The first Peony Festival took place during June 1927. During the festival, downtown store windows and streets were decorated with fresh peonies, and there was a coronation of royalty, a costume dance with a 17-piece orchestra and other festivities. There was a parade of floats, cars and horse-drawn vehicles, decorated with 80,000 peony blooms donated by Brand Peony Farm. The parade route traveled along Central Avenue and ended in Central Park, with prizes given for the best floats.
Probably the biggest part of the festival, though, was the Northwest Peony Show, held in Faribault’s Amory. Schreiber reported that before 1927, the Northwest Peony Show had never been held outside the Twin Cities area, and at the time, it “was considered the biggest peony show in the nation.”
“So it was an honor, not just to officials of the Brand Peony Farm who lobbied for the show to be held in Faribault, but the larger community as well, to be selected to host such a well-known flower show,” Schreiber wrote.
The festival grew every year, until the 1929 event featured a 3-mile long parade, bands from Minneapolis and St. Paul, local bands and the Shattuck Military School. However, after the stock market crashed in October 1929, the local economy was severely affected — and the festival was no more.
“The cost associated with organizing the peony parade and festival could not be sustained by the Brand Peony Farm and Faribault community, once the Great Depression began to descend on Rice County and the nation,” Schreiber wrote.
While festival didn't to continue, the Faribault community still wanted to celebrate peonies in some way. Brand Peony Farm continued to stage a local June peony show until the State Bank of Faribault agreed to take over, holding the show in the lobby of its newly opened building. Hundreds of people attended, and the show continued for many more years.
Brand continued to find success with his peonies as well. In 1933, he won the Gold Medal Award at the National Peony Show in Chicago for his peony seedling, the Hansine Brand (named after his wife), according to Rice County Historical Society records.

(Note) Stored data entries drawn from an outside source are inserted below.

First-principles data

PET-MAD-S 1.6 (machine-learned potential) run on MoWO6 [P4mm], -3% biaxial strain in the (001) plane, other dimensions held (remark: without LO-TO splitting) finished: maximum zone-center phonon frequency (no LO-TO splitting) = 1119 cm-1
SevenNet-l3i5 (machine-learned potential) run on monoclinic bismuth orthoniobate [C2/c] (remark: without LO-TO splitting) finished: maximum zone-center phonon frequency (no LO-TO splitting) = 742 cm-1 [expt.: BiNbO4 (Pnna): highest zone-centre phonon = 894 cm⁻¹ (powder, Raman scattering at room temperature)]
PET-OMat-S (machine-learned potential) run on monoclinic Ga₂Hf₄S [C2/m] (remark: without LO-TO splitting) finished: maximum zone-center phonon frequency (no LO-TO splitting) = 372 cm-1
MACE-MPA-0 (machine-learned potential) run on SnGe2O6 [P-31m] (remark: without LO-TO splitting) finished: maximum zone-center phonon frequency (no LO-TO splitting) = 689 cm-1
r²SCAN run on monoclinic Gd₆As₂P₃Te [C2/m] (remark: without LO-TO splitting) finished: maximum zone-center phonon frequency (no LO-TO splitting) = 292 cm-1
PET-MAD-S 1.6+D3(BJ) (machine-learned potential) run on carbon dioxide-III, +0.75% equibiaxial strain in (010) (remark: without LO-TO splitting) finished: maximum zone-center phonon frequency (no LO-TO splitting) = 2304 cm-1 [expt.: CO2 (alpha-CO2 (cubic), Pa-3): highest zone-centre phonon = 2344 cm⁻¹ (film, 65 K, infrared transmission spectroscopy)]
SevenNet-l3i5 (machine-learned potential) run on tetragonal In₆NiCuPd₈ [I4/mmm] (remark: without LO-TO splitting) finished: maximum zone-center phonon frequency (no LO-TO splitting) = 186 cm-1
r²SCAN+D3(BJ) run on orthorhombic C₂H₆Br₅SeTa [Cmc2₁], pressurized to 2 GPa (remark: without LO-TO splitting) finished: maximum zone-center phonon frequency (no LO-TO splitting) = 3196 cm-1
EAM (force field) run on cubic Cu₃Ti [Fm-3m] (remark: without LO-TO splitting) finished: maximum zone-center phonon frequency (no LO-TO splitting) = 263 cm-1
GFN1-xTB (tight binding) run on cubic TlCu₇ [Fm-3m] (remark: without LO-TO splitting) finished: maximum zone-center phonon frequency (no LO-TO splitting) = 151 cm-1
GGA-PBEsol run on rhombohedral Be₂KBO₃F₂ [R32] (remark: without LO-TO splitting) finished: maximum zone-center phonon frequency (no LO-TO splitting) = 1298 cm-1
r²SCAN run on Cu8Sn3 [C2/m] (remark: without LO-TO splitting) finished: maximum zone-center phonon frequency (no LO-TO splitting) = 200 cm-1
GGA-PBEsol run on trigonal AcLi₃As₂ [P-3m1] (remark: without LO-TO splitting) finished: maximum zone-center phonon frequency (no LO-TO splitting) = 399 cm-1
SevenNet-l3i5 (machine-learned potential) run on tetragonal NiPd₂HfGe₂ [P-4m2] (remark: without LO-TO splitting) finished: maximum zone-center phonon frequency (no LO-TO splitting) = 201 cm-1
SevenNet-0 (machine-learned potential) run on HgMn2Zn2STe4 [P1] (remark: without LO-TO splitting) finished: maximum zone-center phonon frequency (no LO-TO splitting) = 269 cm-1
PET-OMat-S (machine-learned potential) run on B2Al5As4Sb3 [R3m] (remark: without LO-TO splitting) finished: maximum zone-center phonon frequency (no LO-TO splitting) = 538 cm-1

Brand Peony Farm went through great changes in the 1950s. Minnesota Historical Society records show that Archie Brand died in 1953, and in 1956, the farm was bought by brothers Bob and Archie Tischler. According to an article published in the Faribault Daily News on June 12, 1998, Bob Tischler had helped decorate floats with peonies for the Peony Festival parade when he was younger, which was where his love for peonies began. Records show that he purchased full ownership from his brother in 1967, and he retained that ownership until 1976, when he sold it to Farmer Seed and Nursery so he could retire. (He later opened Tischler Peony Garden in another part of Faribault, continuing the business until 2002.)
The city of Faribault acquired the Brand Peony Farm property in the early 1990s, and it was divided into about 56 lots for development. By the early 2010s, all of the Brand buildings had been torn down.
Yet Brand Peony Farm’s legacy continues to affect Faribault and the surrounding area to this day. Stan Mader, owner of Faribault Garden Center, said peonies have fallen in popularity, but there are still some people who ask for them because of nostalgia.
“Most people don’t even remember them,” he said. “But there’s a few people who come in because their folks and grandparents had peonies.”
Mader was a friend of the late Robert Tischer, and he said he sold many peonies back when Tischer was still running his farm. He added that Brand Peony Farm is responsible for many of the nurseries and greenhouses that sprang up in the area, carrying Brand’s peony varieties.
Sue Garwood, executive director of the Rice County Historical Society, agrees that Brand Peony Farm played an important role in Faribault’s history — and its present.
“Historically speaking, the Brand Peony Farm started Faribault’s nursery and plant industry,” Garwood said. “It’s fun to drive around town today and see all the peonies that are around. Although they might not all be of that old stock, it is likely that most of them are. That’s really cool to still be able to see a beautiful piece of the past.”